**STUDY TEXT**
=== Begin Enclosure ===
I am using kaggle browser. Looking to see if all the below can be done on this kaggle notebook.
Website url: click here
Website screenshot:
The downloading files here in the website are updated every hour and daily. I don't think any information on this website going to change except the xlsx file content as you see in the website.
I want to download two things from this url: meta information and xlsx files you see in the screenshot.
First, I want to download this meta information and make it a dataframe as given below. Now I am manually selecting them, copying them here. But I want to do it from the url
url_meta_df =
ID Type Name URL
CAL Region California https://www.eia.gov/electricity/gridmonitor/knownissues/xls/Region_CAL.xlsx
CAR Region Carolinas https://www.eia.gov/electricity/gridmonitor/knownissues/xls/Region_CAR.xlsx
CENT Region Central https://www.eia.gov/electricity/gridmonitor/knownissues/xls/Region_CENT.xlsx
FLA Region Florida https://www.eia.gov/electricity/gridmonitor/knownissues/xls/Region_FLA.xlsx
Second: download each xlsx file, save them.
My code: I have tried following based on an answer here in SO
from bs4 import BeautifulSoup
import requests
r = requests.get(url)
data = r.text
soup = BeautifulSoup(data)
for link in soup.find_all('a'):
print(link.get('href'))
Present output:
None
https://twitter.com/EIAgov
None
https://www.facebook.com/eiagov
None
#page-sub-nav
/
#
/petroleum/
/petroleum/weekly/
/petroleum/supply/weekly/
/naturalgas/
http://ir.eia.gov/ngs/ngs.html
/naturalgas/weekly/
/electricity/
/electricity/monthly/
....
=== End Enclosure ===
In the forum post about downloading xlsx files from a website, which region name is paired with the ID CENT in the desired dataframe?

**DATA**
=== Begin Enclosure ===
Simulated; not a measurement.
{"material": "amorphous SiO₂/largely crystalline HfO₂ with an oxide layer of 75% Ga and 25% Be", "family": "dipole layers between amorphous silica and largely crystalline hafnia", "design": {"dopant": "Be", "codopant": "Ga", "share": 75}, "added_cations_1e14_per_cm2": {"Be": 1.81, "Ga": 5.44}, "method": "Learned potentials made this structure. NEP89 quenched the two films, and PET-MAD relaxed them, and then, with every mass set to 25 u, melted the middle of the stack at 5000 K, held it at 3200 K for 4.5 ps, cooled it to 1400 K in 9 ps and then to 100 K, and relaxed it. r²SCAN at 500 eV (PAW, Γ point, dipole correction) then relaxed it for up to 12 steps, towards 0.12 eV/Å. Atoms tagged 0 stayed where the potentials put them, and those tagged 2 moved as one body. The undoped stacks' and crystalline oxides' values were calculated beforehand in the DFT code, with the same PAW files. A threshold shift is the vacuum step of a blank, which is the same stack with a layer of HfO₂, less this stack's.", "check_against_measurements": "This method missed its check: for six elements, differences between mean shifts were 0.32 V off, where 0.25 was allowed and predicting no change gives 0.44. That supports a large change's direction, and not its size. The other quantities are unchecked. No measured shift was compared for Be. No measured shift was compared for Ga.", "limits": "There is no silicon channel, gate metal or fixed charge, and the layer was put at the interface by hand. The potentials have no explicit long-range electrostatics. PET-MAD's energies favour large dipoles more than r²SCAN's do, so it probably exaggerates differences between layers. The slab's free faces can set its gap. The melt's height is fixed by an assumed volume for each oxide, which the added thickness mostly repeats.", "note": "This is one small glass. Its step scatters from glass to glass by 0.6 to 1.2 V, depending on the layer, so only the mean of many is a prediction. A state's shares are as the DFT code divides it among the atoms, and another division would give other shares.", "zero_of_the_shifts": "The blank only adds HfO₂ to HfO₂, which should shift nothing, yet its vacuum step lies 0.26 ± 0.05 V from that of the stack with no layer, for an unknown cause. So the zero of these shifts is unsure by about that much, and those from the blank were mostly more negative than the measured ones.", "threshold_shift_of_all_cells_V": {"mean": 0.163, "standard_error": 0.08, "cells": 128, "mean_from_the_stack_with_no_layer": 0.428}, "r2SCAN": {"vacuum_step_hafnia_less_silica_eV": -1.977, "slab_gap_eV": 4.221, "highest_filled_state_shares": {"O": 0.95, "Si": 0.02, "Hf": 0.01, "Ga": 0.03, "Be": 0.0}, "lowest_empty_state_shares": {"O": 0.41, "Si": 0.0, "Hf": 0.58, "Ga": 0.01, "Be": 0.0}, "threshold_shift_V": 0.287, "largest_force_left_eV_per_angstrom": 0.073, "dopants": {"Be": {"effective_coordination_number": 3.43, "oxygen_bond_angstrom": 1.63, "share_of_its_oxygens_on_Si": 0.25, "share_of_its_oxygens_on_Hf": 0.88}, "Ga": {"effective_coordination_number": 3.78, "oxygen_bond_angstrom": 1.822, "share_of_its_oxygens_on_Si": 0.52, "share_of_its_oxygens_on_Hf": 0.52}}, "Si_O_Si_bridges": 43, "oxygens_on_one_Si": 11, "O_O_bonds": 0}, "structure_from_the_learned_potentials": {"cell_angstrom": [10.5, 10.5, 28.0], "elements": "O O O O O O O O O Si O O Si Si O Si Si Si O O O O O O O Si O O O O O Si O O O O O O O O O O Si Si Si O Si O O O Si O O O Si Si O O Si Si Si O Si O Si Si O O Si O Si Si O Hf O O O O O O O Hf Hf O O O Hf Hf O Hf O O O Hf Hf O Hf O O O Hf O O O O O O Hf O O O O Hf O O Hf O Hf Hf O O O O Hf O Hf O O O O O Hf O Hf Hf O Hf Hf O Hf O Hf O O Ga O O Ga Ga O Be O O Ga O O Ga O O O Ga O Be", "tags": "1001000100101011101011011101100011011110001100100000001011101111101100002221211212211121211222111111121212112122211111221221121112222212212221221111111111111111111", "positions_angstrom": [[2.069, 0.136, 10.433], [7.977, 2.748, 6.783], [0.426, 9.484, 7.365], [2.674, 8.678, 12.494], [2.584, 2.646, 5.655], [4.185, 0.449, 6.116], [9.515, 9.741, 5.178], [1.729, 2.713, 10.02], [2.039, 4.202, 7.681], [7.746, 1.691, 7.978], [0.439, 9.859, 12.042], [6.371, 1.012, 7.521], [2.483, 1.383, 9.445], [0.568, 9.525, 5.738], [7.55, 3.92, 11.951], [5.482, 5.637, 9.395], [10.487, 5.947, 10.501], [9.56, 9.828, 8.153], [5.758, 9.958, 10.336], [1.297, 8.131, 5.241], [1.377, 5.907, 9.614], [4.114, 1.513, 9.725], [8.597, 4.931, 5.541], [8.548, 9.15, 12.241], [7.516, 2.203, 9.459], [1.415, 3.462, 11.453], [0.085, 3.268, 6.153], [9.98, 0.822, 18.072], [6.069, 7.193, 9.344], [8.351, 9.051, 7.397], [9.152, 0.88, 7.983], [5.559, 10.349, 6.774], [2.812, 4.16, 11.933], [10.477, 7.367, 11.332], [2.138, 6.81, 7.417], [3.797, 0.39, 12.15], [9.629, 9.339, 9.712], [5.261, 4.412, 13.259], [0.216, 4.582, 11.358], [9.245, 4.48, 8.125], [2.243, 1.184, 7.807], [7.773, 6.522, 7.492], [9.942, 8.89, 11.239], [4.07, 7.955, 12.114], [9.147, 3.828, 6.617], [1.614, 5.299, 5.358], [3.716, 4.909, 13.062], [8.038, 7.598, 5.156], [1.598, 0.23, 5.405], [6.657, 4.666, 8.752], [1.607, 3.85, 6.163], [4.051, 5.562, 8.675], [10.165, 6.702, 6.521], [6.602, 9.758, 5.634], [4.889, 0.723, 10.902], [1.216, 6.734, 6.082], [0.951, 2.368, 12.516], [8.943, 6.046, 9.921], [5.291, 8.633, 9.475], [2.69, 1.112, 6.238], [6.351, 4.941, 12.15], [5.416, 8.686, 12.812], [8.509, 0.123, 13.088], [4.084, 8.102, 10.469], [2.109, 10.167, 12.093], [8.066, 5.465, 8.673], [5.327, 5.056, 10.868], [8.714, 1.25, 12.017], [8.619, 6.443, 6.119], [5.19, 9.317, 8.006], [2.451, 5.576, 8.429], [8.099, 9.102, 5.785], [5.561, 3.933, 21.027], [4.091, 7.434, 22.414], [2.796, 2.187, 22.79], [4.153, 5.855, 18.731], [5.238, 9.183, 22.84], [6.788, 5.611, 19.171], [7.619, 1.518, 16.609], [8.091, 3.935, 20.837], [4.378, 2.252, 18.729], [6.678, 5.683, 21.318], [1.427, 2.186, 21.315], [1.846, 3.999, 17.207], [0.296, 5.466, 15.638], [8.188, 7.689, 14.557], [1.428, 9.185, 21.312], [0.155, 5.493, 17.602], [10.489, 2.183, 22.841], [3.569, 0.403, 18.778], [4.27, 8.974, 18.857], [2.796, 9.188, 22.787], [2.795, 5.69, 22.788], [4.091, 0.433, 22.417], [8.145, 3.956, 18.751], [1.846, 2.21, 19.14], [3.233, 3.949, 18.658], [7.17, 0.047, 14.072], [2.663, 7.843, 16.751], [0.356, 9.209, 16.202], [5.148, 0.396, 13.855], [2.841, 7.435, 20.83], [1.667, 9.193, 19.128], [5.236, 5.683, 22.84], [1.912, 0.136, 13.826], [8.046, 5.686, 22.794], [7.181, 2.162, 19.12], [5.756, 2.257, 16.988], [0.311, 3.936, 21.028], [6.86, 9.185, 19.215], [0.312, 7.436, 21.027], [10.49, 9.185, 22.84], [9.342, 7.435, 22.42], [8.147, 9.695, 16.614], [9.878, 3.556, 17.8], [5.711, 5.647, 17.462], [9.392, 7.111, 17.154], [2.404, 9.496, 15.635], [4.09, 3.933, 22.418], [8.091, 0.435, 20.835], [9.242, 5.679, 19.078], [8.047, 2.187, 22.795], [8.093, 7.434, 20.836], [0.804, 2.132, 17.42], [1.587, 5.858, 19.057], [6.678, 2.185, 21.32], [2.351, 0.456, 17.091], [5.494, 0.248, 17.745], [3.847, 6.487, 12.696], [2.841, 0.436, 20.831], [5.563, 0.435, 21.028], [9.344, 0.434, 22.418], [0.312, 0.435, 21.024], [1.426, 5.687, 21.314], [2.915, 7.498, 18.676], [5.238, 2.184, 22.844], [6.679, 9.185, 21.317], [7.946, 0.289, 18.401], [5.565, 7.434, 21.027], [9.341, 3.934, 22.421], [8.047, 9.188, 22.793], [8.107, 7.451, 18.713], [2.838, 3.935, 20.833], [10.488, 5.685, 22.842], [1.538, 4.249, 15.262], [9.272, 9.086, 18.974], [4.522, 4.035, 17.041], [0.235, 9.578, 18.036], [9.193, 8.368, 15.817], [9.496, 0.426, 14.372], [5.686, 9.063, 18.123], [5.907, 1.491, 11.899], [7.02, 4.135, 17.095], [7.122, 7.923, 13.17], [4.24, 9.676, 15.061], [6.294, 7.578, 17.442], [7.493, 2.31, 11.221], [3.041, 4.7, 14.495], [6.974, 6.387, 12.337], [0.887, 2.466, 15.383], [0.537, 1.383, 13.936], [5.114, 1.807, 15.187], [7.99, 0.385, 15.604]]}, "structure_after_r2SCAN": {"cell_angstrom": [10.5, 10.5, 28.0], "elements": "O O O O O O O O O Si O O Si Si O Si Si Si O O O O O O O Si O O O O O Si O O O O O O O O O O Si Si Si O Si O O O Si O O O Si Si O O Si Si Si O Si O Si Si O O Si O Si Si O Hf O O O O O O O Hf Hf O O O Hf Hf O Hf O O O Hf Hf O Hf O O O Hf O O O O O O Hf O O O O Hf O O Hf O Hf Hf O O O O Hf O Hf O O O O O Hf O Hf Hf O Hf Hf O Hf O Hf O O Ga O O Ga Ga O Be O O Ga O O Ga O O O Ga O Be", "tags": "1001000100101011101011011101100011011110001100100000001011101111101100002221211212211121211222111111121212112122211111221221121112222212212221221111111111111111111", "positions_angstrom": [[1.994, 0.165, 10.404], [7.977, 2.748, 6.783], [0.426, 9.484, 7.365], [2.604, 8.707, 12.462], [2.584, 2.646, 5.655], [4.185, 0.449, 6.116], [9.515, 9.741, 5.178], [1.71, 2.739, 9.939], [2.039, 4.202, 7.681], [7.746, 1.691, 7.978], [0.376, 9.858, 12.02], [6.371, 1.012, 7.521], [2.456, 1.391, 9.419], [0.568, 9.525, 5.738], [7.503, 3.892, 12.037], [5.474, 5.614, 9.404], [10.483, 5.947, 10.495], [9.56, 9.828, 8.153], [5.765, 9.952, 10.331], [1.297, 8.131, 5.241], [1.375, 5.905, 9.616], [4.086, 1.488, 9.68], [8.597, 4.931, 5.541], [8.476, 9.143, 12.14], [7.511, 2.244, 9.442], [1.394, 3.45, 11.377], [0.085, 3.268, 6.153], [9.873, 0.88, 17.888], [6.032, 7.184, 9.406], [8.351, 9.051, 7.397], [9.152, 0.88, 7.983], [5.559, 10.349, 6.774], [2.806, 4.094, 11.873], [10.465, 7.36, 11.334], [2.138, 6.81, 7.417], [3.754, 0.391, 12.086], [9.618, 9.309, 9.689], [5.189, 4.502, 13.278], [0.208, 4.585, 11.355], [9.245, 4.48, 8.125], [2.243, 1.184, 7.807], [7.773, 6.522, 7.492], [9.906, 8.869, 11.212], [3.98, 7.982, 12.023], [9.147, 3.828, 6.617], [1.614, 5.299, 5.358], [3.643, 4.941, 12.978], [8.038, 7.598, 5.156], [1.598, 0.23, 5.405], [6.657, 4.666, 8.752], [1.607, 3.85, 6.163], [4.051, 5.562, 8.675], [10.165, 6.702, 6.521], [6.602, 9.758, 5.634], [4.87, 0.72, 10.856], [1.216, 6.734, 6.082], [0.91, 2.307, 12.371], [8.935, 6.043, 9.925], [5.269, 8.638, 9.466], [2.69, 1.112, 6.238], [6.305, 4.927, 12.15], [5.329, 8.667, 12.736], [8.43, 0.107, 12.987], [3.985, 8.183, 10.386], [2.045, 10.201, 12.04], [8.066, 5.465, 8.673], [5.307, 4.954, 10.845], [8.683, 1.245, 11.944], [8.619, 6.443, 6.119], [5.19, 9.317, 8.006], [2.451, 5.576, 8.429], [8.099, 9.102, 5.785], [5.451, 4.002, 20.807], [3.982, 7.502, 22.195], [2.686, 2.256, 22.57], [4.05, 5.926, 18.524], [5.128, 9.252, 22.62], [6.673, 5.682, 18.956], [7.525, 1.571, 16.423], [7.981, 4.004, 20.617], [4.274, 2.321, 18.545], [6.568, 5.752, 21.098], [1.317, 2.255, 21.095], [1.736, 4.058, 17.0], [0.113, 5.487, 15.438], [8.127, 7.712, 14.411], [1.318, 9.254, 21.092], [0.048, 5.554, 17.399], [10.379, 2.252, 22.621], [3.482, 0.469, 18.574], [4.159, 9.026, 18.611], [2.687, 9.257, 22.567], [2.685, 5.758, 22.569], [3.981, 0.502, 22.197], [8.036, 4.031, 18.529], [1.741, 2.284, 18.938], [3.127, 4.021, 18.446], [7.086, 0.043, 13.958], [2.507, 7.83, 16.545], [0.275, 9.31, 16.025], [5.074, 0.402, 13.774], [2.732, 7.504, 20.61], [1.556, 9.246, 18.924], [5.126, 5.752, 22.62], [1.852, 0.2, 13.735], [7.936, 5.755, 22.574], [7.059, 2.241, 18.912], [5.667, 2.333, 16.822], [0.201, 4.005, 20.808], [6.737, 9.247, 19.001], [0.202, 7.504, 20.807], [10.38, 9.254, 22.62], [9.232, 7.504, 22.2], [8.054, 9.727, 16.464], [9.778, 3.61, 17.629], [5.599, 5.723, 17.242], [9.358, 7.228, 16.992], [2.319, 9.532, 15.475], [3.98, 4.001, 22.198], [7.982, 0.504, 20.616], [9.121, 5.748, 18.852], [7.938, 2.256, 22.575], [7.983, 7.503, 20.616], [0.693, 2.185, 17.232], [1.485, 5.901, 18.86], [6.569, 2.254, 21.1], [2.266, 0.518, 16.902], [5.4, 0.318, 17.552], [3.747, 6.485, 12.5], [2.731, 0.504, 20.611], [5.453, 0.504, 20.808], [9.234, 0.502, 22.199], [0.203, 0.504, 20.804], [1.317, 5.755, 21.094], [2.808, 7.553, 18.462], [5.128, 2.253, 22.625], [6.569, 9.253, 21.097], [7.844, 0.358, 18.224], [5.455, 7.503, 20.807], [9.231, 4.003, 22.202], [7.937, 9.256, 22.573], [8.002, 7.531, 18.489], [2.729, 4.004, 20.614], [10.379, 5.754, 22.622], [1.374, 4.294, 15.064], [9.163, 9.155, 18.829], [4.422, 4.092, 16.855], [0.109, 9.628, 17.859], [9.139, 8.452, 15.628], [9.401, 0.407, 14.281], [5.58, 9.131, 17.896], [5.862, 1.515, 11.852], [6.921, 4.218, 16.879], [7.042, 7.933, 13.047], [4.184, 9.679, 14.994], [6.186, 7.645, 17.218], [7.453, 2.334, 11.199], [2.889, 4.831, 14.38], [6.914, 6.388, 12.239], [0.741, 2.514, 15.204], [0.409, 1.388, 13.797], [5.003, 1.853, 15.038], [7.906, 0.421, 15.458]]}, "run_times": ["melt and quench of 2 cells with the learned potential PET-MAD, 64 runs (163 atoms): 2,956 to 6,486 s each on 4 vCPUs (AMD EPYC).", "r²SCAN relaxation, 128 runs (163 atoms): 114 to 1,093 s each on 16 vCPUs (AMD EPYC, Intel Xeon).", "HSE06 single point, 4 runs (163 atoms): 380 to 1,127 s each on 16 vCPUs (AMD EPYC, Intel Xeon)."]}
=== End Enclosure ===
**THE ANSWER**
Central